Comment 0 for bug 1933303

Revision history for this message
Simon Fels (morphis) wrote :

I have a LXD container which hosts a nested LXD deployed by a charm. A such the nested LXD creates a network bridge called amsbr0 to serve nested containers. The bridge has 192.168.100.1 assigned as it's IP address and serves addresses via DHCP to nested containers from the 192.168.100.1/24 subnet. This looks as follows in the LXD running on the host:

$ lxc ls
+---------------+---------+------------------------+------+-----------+-----------+----------+
| NAME | STATE | IPV4 | IPV6 | TYPE | SNAPSHOTS | LOCATION |
+---------------+---------+------------------------+------+-----------+-----------+----------+
| juju-5ae9e7-0 | RUNNING | 172.2.0.107 (eth0) | | CONTAINER | 0 | lxd0 |
+---------------+---------+------------------------+------+-----------+-----------+----------+
| juju-cef40f-0 | RUNNING | 172.2.0.88 (eth0) | | CONTAINER | 0 | lxd0 |
+---------------+---------+------------------------+------+-----------+-----------+----------+
| juju-cef40f-1 | RUNNING | 172.2.0.154 (eth0) | | CONTAINER | 0 | lxd0 |
+---------------+---------+------------------------+------+-----------+-----------+----------+
| juju-cef40f-2 | RUNNING | 192.168.100.1 (amsbr0) | | CONTAINER | 0 | lxd0 |
| | | 172.2.0.15 (eth0) | | | | |
+---------------+---------+------------------------+------+-----------+-----------+----------+

The LXD container hosting the nested LXD is juju-cef40f-2 and the other containers can be ignored here.
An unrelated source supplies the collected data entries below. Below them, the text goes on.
First-principles data

| Compound | Space group | Functional | Remark | Result |
|---|---|---|---|---|
| Na3LaOs2Si2O12 | Pn-3 | HSE06 hybrid DFT | - | maximum on-site magnetic moment 1.35 Bohr magnetons; J_s 0.00 T; energy of the lowest non-ferromagnetic order relative to the ferromagnetic state -64 meV per magnetic atom |
| Co5Si3 | P63/mcm | r2SCAN meta-GGA | - | maximum on-site magnetic moment 1.06 Bohr magnetons; J_s 0.63 T; absolute spin polarisation at the Fermi level 53 %; energy of the lowest non-ferromagnetic order relative to the ferromagnetic state 31 meV per magnetic atom |
| IrOsTa | Imm2 | r2SCAN meta-GGA | the magnetic order is undecided | maximum on-site magnetic moment 0.13 Bohr magnetons; J_s 0.04 T; absolute spin polarisation at the Fermi level 1 %; energy of the lowest non-ferromagnetic order relative to the ferromagnetic state 0.6 meV per magnetic atom |
| Ti4Hf3K5Te14 | P-3m1 | r2SCAN meta-GGA | the magnetic order is undecided | maximum on-site magnetic moment 0.99 Bohr magnetons; J_s 0.05 T; absolute spin polarisation at the Fermi level 64 %; energy of the lowest non-ferromagnetic order relative to the ferromagnetic state 0.0 meV per magnetic atom |
| Al3MnGe | P1 | r2SCAN meta-GGA | the magnetic order is undecided | maximum on-site magnetic moment 3.05 Bohr magnetons; J_s 0.11 T; absolute spin polarisation at the Fermi level 0.00 %; energy of the lowest non-ferromagnetic order relative to the ferromagnetic state -23 meV per magnetic atom |
| NbMn2 | I4/mmm | r²SCAN+rVV10 | - | maximum on-site magnetic moment 3.48 Bohr magnetons; J_s 0.00 T; absolute spin polarisation at the Fermi level 0.00 %; energy of the lowest non-ferromagnetic order relative to the ferromagnetic state -114 meV per magnetic atom |
| Co3V5Y | P3m1 | r2SCAN meta-GGA | the magnetic order is undecided | maximum on-site magnetic moment 1.46 Bohr magnetons; J_s 0.06 T; absolute spin polarisation at the Fermi level 21 % |
| FeNiSmCaO6 | Pc | HSE06 hybrid DFT | 4f moments left out | maximum on-site magnetic moment 2.90 Bohr magnetons; J_s 0.54 T; energy of the lowest non-ferromagnetic order relative to the ferromagnetic state 38 meV per magnetic atom |
| Mg2Y2BaC3 | P21/m | r2SCAN meta-GGA | the magnetic order is undecided | maximum on-site magnetic moment 0.03 Bohr magnetons; J_s 0.01 T; absolute spin polarisation at the Fermi level 9 % |
| FeTlO3 | R3c | r²SCAN+U | - | maximum on-site magnetic moment 3.95 Bohr magnetons; J_s 0.00 T; energy of the lowest non-ferromagnetic order relative to the ferromagnetic state -188 meV per magnetic atom |
| GaCuTi6 | Pmna | r2SCAN meta-GGA | the magnetic order is undecided | maximum on-site magnetic moment 0.34 Bohr magnetons; J_s 0.00 T; absolute spin polarisation at the Fermi level 0.00 %; energy of the lowest non-ferromagnetic order relative to the ferromagnetic state -2 meV per magnetic atom |
| Cu2V2La | P-3m1 | r2SCAN meta-GGA | the magnetic order is undecided | maximum on-site magnetic moment 1.24 Bohr magnetons; J_s 0.05 T; absolute spin polarisation at the Fermi level 1 % |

Asking the lxd/0 unit which is deployed into the juju-cef40f-2 container on the host gives an incorrect address for the units private-address

$ juju run -u lxd/0 -- unit-get private-address
192.168.100.1

The expected private address is 172.2.0.15 rather than 192.168.100.1 which is not accessible from outside of the container.

The problem seems to rely in the logic Juju has to determine the private-address. Looking at the relevant code in Juju shows that it only ignores bridge devices from the LXD container status which are named lxdbr0 or lxcbr0 (see https://github.com/juju/juju/blob/develop/container/lxd/container.go#L235) which is breaking things here. Instead of hardcoding the possible bridge names I think Juju should look at the network state reported by the container/vm and compare it against the container configuration and only consider network devices listed there. That should safely tell us which network devices the container uses for incoming/outgoing traffic vs those it just uses on the inside.